> [Exercise]: Looking through the records below, please work out how many lines contain "plane". Give only that number.

Saved entries:
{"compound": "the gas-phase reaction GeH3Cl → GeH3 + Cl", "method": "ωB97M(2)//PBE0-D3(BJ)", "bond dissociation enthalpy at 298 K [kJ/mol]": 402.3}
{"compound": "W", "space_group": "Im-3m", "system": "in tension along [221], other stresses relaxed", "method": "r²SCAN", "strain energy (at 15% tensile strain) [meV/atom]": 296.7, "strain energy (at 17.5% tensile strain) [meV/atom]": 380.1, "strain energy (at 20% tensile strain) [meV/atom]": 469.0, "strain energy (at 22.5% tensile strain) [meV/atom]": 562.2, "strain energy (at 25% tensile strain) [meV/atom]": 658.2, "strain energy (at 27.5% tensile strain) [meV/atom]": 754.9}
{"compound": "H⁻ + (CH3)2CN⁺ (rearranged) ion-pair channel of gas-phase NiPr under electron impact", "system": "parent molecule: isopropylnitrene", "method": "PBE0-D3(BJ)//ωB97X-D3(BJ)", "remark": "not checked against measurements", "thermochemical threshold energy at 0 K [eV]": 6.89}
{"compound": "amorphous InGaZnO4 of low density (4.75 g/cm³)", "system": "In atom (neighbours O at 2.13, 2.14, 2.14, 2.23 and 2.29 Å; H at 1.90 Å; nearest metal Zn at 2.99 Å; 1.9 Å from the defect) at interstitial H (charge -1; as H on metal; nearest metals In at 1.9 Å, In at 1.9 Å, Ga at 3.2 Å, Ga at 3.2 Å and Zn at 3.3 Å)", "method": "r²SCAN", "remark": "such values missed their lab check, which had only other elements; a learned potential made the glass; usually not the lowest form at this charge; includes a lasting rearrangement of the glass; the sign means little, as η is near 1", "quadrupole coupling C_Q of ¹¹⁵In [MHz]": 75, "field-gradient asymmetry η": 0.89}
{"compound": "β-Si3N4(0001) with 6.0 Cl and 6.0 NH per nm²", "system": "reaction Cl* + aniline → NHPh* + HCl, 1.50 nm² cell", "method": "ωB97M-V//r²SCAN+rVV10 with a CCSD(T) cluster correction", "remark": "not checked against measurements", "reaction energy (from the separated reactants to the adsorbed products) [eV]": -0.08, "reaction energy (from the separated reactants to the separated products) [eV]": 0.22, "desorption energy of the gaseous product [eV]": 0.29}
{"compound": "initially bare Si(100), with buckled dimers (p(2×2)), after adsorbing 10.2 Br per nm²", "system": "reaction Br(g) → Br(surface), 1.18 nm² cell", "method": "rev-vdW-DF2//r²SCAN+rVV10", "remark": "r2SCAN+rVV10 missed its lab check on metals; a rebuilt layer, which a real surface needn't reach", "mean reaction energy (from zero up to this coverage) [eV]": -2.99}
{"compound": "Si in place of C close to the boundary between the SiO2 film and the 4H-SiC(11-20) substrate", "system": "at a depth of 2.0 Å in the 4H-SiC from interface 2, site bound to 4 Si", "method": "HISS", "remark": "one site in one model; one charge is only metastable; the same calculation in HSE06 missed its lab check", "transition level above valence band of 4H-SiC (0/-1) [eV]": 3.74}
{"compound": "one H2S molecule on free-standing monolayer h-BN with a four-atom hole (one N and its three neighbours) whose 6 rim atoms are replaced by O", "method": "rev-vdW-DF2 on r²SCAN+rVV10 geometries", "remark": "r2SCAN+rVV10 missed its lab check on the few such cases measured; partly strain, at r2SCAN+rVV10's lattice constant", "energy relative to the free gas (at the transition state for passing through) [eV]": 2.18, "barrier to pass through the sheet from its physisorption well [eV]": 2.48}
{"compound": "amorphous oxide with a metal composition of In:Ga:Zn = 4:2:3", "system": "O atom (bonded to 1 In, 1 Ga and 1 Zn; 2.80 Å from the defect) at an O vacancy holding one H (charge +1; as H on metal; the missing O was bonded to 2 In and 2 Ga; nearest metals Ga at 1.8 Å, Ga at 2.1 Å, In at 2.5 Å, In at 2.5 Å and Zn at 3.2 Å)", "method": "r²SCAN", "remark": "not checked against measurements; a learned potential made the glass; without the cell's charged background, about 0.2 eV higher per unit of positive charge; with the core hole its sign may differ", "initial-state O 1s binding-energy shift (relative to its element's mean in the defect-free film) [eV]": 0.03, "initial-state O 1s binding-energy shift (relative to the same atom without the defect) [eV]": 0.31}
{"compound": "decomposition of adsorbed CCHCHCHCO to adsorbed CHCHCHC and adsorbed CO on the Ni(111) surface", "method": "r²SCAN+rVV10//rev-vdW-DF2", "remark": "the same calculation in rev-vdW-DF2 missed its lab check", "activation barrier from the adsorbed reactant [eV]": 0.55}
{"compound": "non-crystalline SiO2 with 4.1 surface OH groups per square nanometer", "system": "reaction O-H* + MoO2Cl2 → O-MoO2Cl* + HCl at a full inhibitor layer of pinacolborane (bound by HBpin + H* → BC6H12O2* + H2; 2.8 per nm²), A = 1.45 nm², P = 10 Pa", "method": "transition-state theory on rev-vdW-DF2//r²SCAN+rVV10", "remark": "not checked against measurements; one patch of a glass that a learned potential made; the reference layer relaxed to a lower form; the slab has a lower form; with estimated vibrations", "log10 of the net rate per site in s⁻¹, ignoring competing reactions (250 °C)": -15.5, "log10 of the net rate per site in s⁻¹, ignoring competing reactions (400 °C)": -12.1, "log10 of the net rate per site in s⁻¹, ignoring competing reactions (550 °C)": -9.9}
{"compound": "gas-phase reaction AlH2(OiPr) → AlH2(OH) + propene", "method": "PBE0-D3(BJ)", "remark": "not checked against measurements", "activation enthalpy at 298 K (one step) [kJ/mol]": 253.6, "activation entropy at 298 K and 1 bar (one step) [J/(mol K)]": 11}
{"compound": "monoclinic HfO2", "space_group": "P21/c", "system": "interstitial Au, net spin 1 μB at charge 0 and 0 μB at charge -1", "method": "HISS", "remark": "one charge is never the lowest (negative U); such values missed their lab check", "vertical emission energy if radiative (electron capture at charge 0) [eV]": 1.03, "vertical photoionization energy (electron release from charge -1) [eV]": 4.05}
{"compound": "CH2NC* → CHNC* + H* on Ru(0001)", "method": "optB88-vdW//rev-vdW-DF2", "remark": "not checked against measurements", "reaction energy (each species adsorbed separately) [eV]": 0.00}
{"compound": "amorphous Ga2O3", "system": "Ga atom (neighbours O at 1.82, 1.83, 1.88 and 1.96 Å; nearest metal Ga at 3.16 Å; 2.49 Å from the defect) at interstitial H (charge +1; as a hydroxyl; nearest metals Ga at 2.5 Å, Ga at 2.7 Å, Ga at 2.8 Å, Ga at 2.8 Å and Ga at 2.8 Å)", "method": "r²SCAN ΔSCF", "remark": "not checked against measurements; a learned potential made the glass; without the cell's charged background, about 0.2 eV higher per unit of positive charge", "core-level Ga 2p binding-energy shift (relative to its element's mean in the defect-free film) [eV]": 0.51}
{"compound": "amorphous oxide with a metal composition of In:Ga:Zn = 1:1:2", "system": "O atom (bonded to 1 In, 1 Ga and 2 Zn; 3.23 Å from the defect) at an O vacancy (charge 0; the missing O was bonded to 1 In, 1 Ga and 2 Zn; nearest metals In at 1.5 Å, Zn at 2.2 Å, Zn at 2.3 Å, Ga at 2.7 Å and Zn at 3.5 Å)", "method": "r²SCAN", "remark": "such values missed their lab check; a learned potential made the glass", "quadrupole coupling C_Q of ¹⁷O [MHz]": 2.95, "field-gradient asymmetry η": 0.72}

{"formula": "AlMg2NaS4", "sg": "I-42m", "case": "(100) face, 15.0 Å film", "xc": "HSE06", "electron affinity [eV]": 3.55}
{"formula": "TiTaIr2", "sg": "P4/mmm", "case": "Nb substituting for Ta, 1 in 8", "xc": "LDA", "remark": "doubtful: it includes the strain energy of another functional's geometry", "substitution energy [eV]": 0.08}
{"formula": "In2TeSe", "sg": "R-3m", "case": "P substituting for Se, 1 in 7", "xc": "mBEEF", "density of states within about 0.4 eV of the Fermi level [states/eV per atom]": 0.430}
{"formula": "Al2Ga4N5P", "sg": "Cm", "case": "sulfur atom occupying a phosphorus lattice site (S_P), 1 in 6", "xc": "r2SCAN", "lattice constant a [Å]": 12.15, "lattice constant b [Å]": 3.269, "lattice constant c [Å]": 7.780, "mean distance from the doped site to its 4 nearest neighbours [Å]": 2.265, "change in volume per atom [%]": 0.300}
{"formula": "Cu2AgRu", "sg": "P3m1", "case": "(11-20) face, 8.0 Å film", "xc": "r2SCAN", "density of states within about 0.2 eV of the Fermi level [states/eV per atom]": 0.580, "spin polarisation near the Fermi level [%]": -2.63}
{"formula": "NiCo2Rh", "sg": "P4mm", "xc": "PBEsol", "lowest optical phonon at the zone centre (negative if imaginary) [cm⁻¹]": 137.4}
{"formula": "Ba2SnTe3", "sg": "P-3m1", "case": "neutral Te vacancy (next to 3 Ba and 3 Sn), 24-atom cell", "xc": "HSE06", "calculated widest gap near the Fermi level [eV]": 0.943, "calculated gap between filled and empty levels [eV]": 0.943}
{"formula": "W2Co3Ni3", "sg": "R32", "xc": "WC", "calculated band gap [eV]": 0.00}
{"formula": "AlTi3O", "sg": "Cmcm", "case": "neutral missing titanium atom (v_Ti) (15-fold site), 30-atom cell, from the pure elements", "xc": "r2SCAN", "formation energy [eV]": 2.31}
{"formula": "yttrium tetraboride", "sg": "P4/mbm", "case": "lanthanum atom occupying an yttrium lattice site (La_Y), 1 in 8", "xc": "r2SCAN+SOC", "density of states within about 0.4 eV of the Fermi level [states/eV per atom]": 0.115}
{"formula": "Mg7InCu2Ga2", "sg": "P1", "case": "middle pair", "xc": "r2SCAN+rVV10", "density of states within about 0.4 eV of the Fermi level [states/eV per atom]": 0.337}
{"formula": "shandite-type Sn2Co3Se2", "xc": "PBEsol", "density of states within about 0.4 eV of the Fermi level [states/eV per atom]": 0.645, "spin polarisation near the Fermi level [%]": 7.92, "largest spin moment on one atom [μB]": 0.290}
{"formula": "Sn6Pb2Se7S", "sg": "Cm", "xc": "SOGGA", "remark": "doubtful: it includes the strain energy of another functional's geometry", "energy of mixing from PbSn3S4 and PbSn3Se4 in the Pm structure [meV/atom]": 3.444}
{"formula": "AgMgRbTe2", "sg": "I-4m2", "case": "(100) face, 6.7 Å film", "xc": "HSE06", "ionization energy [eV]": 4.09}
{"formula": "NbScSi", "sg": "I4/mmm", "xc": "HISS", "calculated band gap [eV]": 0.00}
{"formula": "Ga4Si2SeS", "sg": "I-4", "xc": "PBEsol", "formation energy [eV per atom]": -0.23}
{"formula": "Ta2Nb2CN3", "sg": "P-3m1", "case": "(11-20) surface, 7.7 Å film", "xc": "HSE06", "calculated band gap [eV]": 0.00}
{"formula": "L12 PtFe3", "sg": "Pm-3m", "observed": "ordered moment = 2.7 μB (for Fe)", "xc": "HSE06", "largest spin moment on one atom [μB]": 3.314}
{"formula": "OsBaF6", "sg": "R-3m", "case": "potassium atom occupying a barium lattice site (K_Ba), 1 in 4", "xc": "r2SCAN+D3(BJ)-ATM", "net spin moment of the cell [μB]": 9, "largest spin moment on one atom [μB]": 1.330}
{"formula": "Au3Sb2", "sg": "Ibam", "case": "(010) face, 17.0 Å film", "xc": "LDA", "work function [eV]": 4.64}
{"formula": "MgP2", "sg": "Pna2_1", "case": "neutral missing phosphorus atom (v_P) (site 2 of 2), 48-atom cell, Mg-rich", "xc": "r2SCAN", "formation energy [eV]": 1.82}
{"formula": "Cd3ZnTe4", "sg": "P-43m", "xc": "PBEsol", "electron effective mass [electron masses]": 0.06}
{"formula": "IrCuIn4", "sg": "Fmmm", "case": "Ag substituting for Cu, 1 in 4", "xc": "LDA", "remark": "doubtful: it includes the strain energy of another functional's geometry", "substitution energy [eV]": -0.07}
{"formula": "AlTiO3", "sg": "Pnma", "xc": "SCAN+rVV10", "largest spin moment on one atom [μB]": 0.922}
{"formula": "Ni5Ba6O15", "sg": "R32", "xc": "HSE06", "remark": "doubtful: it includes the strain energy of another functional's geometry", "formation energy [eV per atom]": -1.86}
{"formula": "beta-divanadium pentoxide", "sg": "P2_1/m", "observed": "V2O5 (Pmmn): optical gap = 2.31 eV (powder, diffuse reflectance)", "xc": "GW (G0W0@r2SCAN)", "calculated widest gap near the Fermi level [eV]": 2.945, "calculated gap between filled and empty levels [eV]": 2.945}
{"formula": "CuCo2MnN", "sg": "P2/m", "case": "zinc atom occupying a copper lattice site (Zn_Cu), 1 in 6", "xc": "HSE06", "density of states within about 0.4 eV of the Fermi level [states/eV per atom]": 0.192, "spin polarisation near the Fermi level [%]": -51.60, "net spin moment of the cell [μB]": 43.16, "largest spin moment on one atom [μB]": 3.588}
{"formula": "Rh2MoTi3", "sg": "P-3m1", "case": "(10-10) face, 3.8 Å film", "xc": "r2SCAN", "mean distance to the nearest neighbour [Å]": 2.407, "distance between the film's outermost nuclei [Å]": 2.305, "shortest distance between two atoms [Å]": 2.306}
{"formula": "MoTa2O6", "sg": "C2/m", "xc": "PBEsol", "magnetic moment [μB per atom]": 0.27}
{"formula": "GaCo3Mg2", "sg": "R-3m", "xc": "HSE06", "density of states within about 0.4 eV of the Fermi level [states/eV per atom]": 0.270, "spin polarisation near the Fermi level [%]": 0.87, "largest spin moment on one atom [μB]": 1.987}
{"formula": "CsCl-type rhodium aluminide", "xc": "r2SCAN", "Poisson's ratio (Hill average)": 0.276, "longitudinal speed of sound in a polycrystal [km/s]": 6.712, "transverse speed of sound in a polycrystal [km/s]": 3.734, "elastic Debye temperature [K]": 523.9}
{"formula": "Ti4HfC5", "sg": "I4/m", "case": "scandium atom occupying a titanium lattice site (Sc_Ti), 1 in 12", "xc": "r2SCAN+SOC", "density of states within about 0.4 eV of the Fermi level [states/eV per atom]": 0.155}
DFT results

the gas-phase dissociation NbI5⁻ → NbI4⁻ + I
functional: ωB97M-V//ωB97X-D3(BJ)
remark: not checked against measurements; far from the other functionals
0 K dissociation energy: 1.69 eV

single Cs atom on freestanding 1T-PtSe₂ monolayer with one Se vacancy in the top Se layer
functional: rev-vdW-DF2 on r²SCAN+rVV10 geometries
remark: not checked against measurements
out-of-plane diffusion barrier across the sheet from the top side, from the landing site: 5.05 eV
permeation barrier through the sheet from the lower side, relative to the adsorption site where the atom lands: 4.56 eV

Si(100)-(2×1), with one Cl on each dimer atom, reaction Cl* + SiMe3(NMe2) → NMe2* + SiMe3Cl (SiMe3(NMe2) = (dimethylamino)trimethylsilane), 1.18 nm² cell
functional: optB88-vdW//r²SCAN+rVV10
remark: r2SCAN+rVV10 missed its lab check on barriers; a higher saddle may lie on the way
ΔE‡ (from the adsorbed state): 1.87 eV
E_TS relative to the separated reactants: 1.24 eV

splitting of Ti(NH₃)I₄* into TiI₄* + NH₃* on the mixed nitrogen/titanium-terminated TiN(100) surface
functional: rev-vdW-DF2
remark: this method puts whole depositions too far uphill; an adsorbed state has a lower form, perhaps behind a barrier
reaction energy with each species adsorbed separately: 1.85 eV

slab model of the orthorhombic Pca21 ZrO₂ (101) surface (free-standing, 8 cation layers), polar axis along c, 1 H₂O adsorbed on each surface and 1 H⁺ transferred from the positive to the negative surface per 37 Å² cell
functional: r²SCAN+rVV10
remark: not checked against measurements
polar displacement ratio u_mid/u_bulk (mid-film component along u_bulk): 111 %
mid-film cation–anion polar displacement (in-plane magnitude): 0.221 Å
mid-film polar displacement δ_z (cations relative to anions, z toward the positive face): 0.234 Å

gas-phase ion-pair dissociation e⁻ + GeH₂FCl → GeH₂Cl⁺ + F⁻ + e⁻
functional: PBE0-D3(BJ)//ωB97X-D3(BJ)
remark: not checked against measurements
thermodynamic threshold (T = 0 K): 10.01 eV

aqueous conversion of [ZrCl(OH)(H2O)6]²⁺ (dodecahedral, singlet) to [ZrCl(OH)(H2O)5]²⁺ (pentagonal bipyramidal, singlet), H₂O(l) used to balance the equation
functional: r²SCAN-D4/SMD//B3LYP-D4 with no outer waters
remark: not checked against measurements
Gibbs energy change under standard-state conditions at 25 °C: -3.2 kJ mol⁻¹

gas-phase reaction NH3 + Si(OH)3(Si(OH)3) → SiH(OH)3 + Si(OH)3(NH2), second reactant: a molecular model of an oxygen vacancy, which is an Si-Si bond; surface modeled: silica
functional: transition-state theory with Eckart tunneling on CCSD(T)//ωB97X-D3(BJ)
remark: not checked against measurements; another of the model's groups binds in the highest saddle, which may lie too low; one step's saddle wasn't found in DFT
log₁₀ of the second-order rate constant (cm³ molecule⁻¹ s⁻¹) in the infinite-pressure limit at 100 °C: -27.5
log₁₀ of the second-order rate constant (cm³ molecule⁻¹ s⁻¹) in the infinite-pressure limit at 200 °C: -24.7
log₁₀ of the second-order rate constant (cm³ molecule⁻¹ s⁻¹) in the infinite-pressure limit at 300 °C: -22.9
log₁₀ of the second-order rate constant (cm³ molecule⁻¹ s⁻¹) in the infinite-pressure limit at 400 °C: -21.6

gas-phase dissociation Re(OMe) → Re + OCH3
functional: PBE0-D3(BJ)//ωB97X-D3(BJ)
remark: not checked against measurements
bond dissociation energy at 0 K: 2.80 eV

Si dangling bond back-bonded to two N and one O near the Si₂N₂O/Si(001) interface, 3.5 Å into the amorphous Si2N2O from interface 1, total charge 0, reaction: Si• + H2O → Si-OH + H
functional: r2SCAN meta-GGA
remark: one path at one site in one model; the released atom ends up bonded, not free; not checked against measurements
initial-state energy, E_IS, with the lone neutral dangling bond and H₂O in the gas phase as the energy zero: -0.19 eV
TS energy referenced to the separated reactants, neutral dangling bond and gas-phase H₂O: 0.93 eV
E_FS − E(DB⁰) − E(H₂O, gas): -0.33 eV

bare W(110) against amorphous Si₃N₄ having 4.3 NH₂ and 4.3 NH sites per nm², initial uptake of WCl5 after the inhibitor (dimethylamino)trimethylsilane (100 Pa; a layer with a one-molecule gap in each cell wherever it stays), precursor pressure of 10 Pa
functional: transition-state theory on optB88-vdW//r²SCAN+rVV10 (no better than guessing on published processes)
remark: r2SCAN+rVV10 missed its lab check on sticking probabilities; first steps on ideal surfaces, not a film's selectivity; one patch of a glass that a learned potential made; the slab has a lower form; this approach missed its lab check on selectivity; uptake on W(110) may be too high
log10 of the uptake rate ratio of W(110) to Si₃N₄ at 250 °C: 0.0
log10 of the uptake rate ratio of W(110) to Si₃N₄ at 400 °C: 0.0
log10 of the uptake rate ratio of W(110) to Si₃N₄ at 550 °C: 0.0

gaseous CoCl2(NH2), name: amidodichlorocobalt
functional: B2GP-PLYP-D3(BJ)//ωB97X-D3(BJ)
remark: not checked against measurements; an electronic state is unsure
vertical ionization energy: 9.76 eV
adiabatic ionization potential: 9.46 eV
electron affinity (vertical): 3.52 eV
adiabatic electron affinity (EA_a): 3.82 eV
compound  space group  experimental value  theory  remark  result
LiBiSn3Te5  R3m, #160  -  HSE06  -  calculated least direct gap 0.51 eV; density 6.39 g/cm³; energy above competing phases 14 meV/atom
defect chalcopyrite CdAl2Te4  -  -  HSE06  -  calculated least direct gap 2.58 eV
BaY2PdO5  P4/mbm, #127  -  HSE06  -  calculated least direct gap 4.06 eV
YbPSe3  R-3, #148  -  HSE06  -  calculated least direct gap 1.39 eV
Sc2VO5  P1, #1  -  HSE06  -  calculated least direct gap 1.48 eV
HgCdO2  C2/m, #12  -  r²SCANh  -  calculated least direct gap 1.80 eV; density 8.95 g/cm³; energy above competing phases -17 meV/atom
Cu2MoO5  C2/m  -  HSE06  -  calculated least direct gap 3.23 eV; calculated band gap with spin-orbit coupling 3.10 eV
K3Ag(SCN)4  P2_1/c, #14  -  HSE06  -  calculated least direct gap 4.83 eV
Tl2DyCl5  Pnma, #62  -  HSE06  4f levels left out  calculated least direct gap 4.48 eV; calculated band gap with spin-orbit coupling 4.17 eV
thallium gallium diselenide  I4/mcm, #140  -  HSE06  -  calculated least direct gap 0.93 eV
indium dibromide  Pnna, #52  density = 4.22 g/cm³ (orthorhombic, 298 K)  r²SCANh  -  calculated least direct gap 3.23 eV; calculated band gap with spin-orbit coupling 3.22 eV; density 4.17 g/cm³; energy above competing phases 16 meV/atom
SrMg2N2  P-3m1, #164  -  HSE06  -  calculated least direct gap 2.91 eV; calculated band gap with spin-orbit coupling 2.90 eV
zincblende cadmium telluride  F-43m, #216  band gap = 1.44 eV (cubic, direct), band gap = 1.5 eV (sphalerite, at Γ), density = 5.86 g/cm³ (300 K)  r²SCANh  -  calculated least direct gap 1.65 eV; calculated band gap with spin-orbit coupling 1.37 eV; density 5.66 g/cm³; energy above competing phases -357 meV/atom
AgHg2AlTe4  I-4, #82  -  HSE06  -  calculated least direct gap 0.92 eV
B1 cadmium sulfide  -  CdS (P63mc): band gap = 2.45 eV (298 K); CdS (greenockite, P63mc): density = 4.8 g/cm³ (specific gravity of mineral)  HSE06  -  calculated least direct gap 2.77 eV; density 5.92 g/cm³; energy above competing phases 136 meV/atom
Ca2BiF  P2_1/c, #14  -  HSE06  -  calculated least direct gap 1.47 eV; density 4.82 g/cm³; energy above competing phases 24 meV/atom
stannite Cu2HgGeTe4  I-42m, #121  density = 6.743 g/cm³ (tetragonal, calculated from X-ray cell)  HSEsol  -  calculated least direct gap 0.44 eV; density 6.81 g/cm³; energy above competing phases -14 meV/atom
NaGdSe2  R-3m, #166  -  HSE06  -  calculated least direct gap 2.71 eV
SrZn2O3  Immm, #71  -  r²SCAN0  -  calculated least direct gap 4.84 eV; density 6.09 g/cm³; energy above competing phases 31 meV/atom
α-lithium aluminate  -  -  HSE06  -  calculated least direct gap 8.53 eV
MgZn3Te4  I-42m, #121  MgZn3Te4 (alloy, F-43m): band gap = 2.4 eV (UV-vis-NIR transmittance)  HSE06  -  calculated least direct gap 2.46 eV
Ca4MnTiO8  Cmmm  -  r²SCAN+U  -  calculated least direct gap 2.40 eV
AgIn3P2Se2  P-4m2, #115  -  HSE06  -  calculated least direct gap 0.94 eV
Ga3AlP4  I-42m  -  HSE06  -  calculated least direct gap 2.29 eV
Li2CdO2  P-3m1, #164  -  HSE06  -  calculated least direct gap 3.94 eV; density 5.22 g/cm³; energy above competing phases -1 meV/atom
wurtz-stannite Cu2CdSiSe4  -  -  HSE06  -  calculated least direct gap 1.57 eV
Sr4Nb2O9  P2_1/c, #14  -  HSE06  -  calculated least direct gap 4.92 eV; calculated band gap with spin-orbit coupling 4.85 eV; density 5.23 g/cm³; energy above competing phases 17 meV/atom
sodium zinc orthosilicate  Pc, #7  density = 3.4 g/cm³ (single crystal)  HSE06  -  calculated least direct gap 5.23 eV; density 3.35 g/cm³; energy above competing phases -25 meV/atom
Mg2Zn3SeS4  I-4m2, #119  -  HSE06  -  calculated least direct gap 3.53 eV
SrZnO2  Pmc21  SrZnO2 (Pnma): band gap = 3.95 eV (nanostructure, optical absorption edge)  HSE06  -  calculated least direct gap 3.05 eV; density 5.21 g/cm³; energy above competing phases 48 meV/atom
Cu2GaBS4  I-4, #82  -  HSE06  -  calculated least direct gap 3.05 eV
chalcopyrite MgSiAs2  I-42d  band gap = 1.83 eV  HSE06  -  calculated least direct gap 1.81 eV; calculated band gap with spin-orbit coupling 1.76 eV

> [Task solution]: 2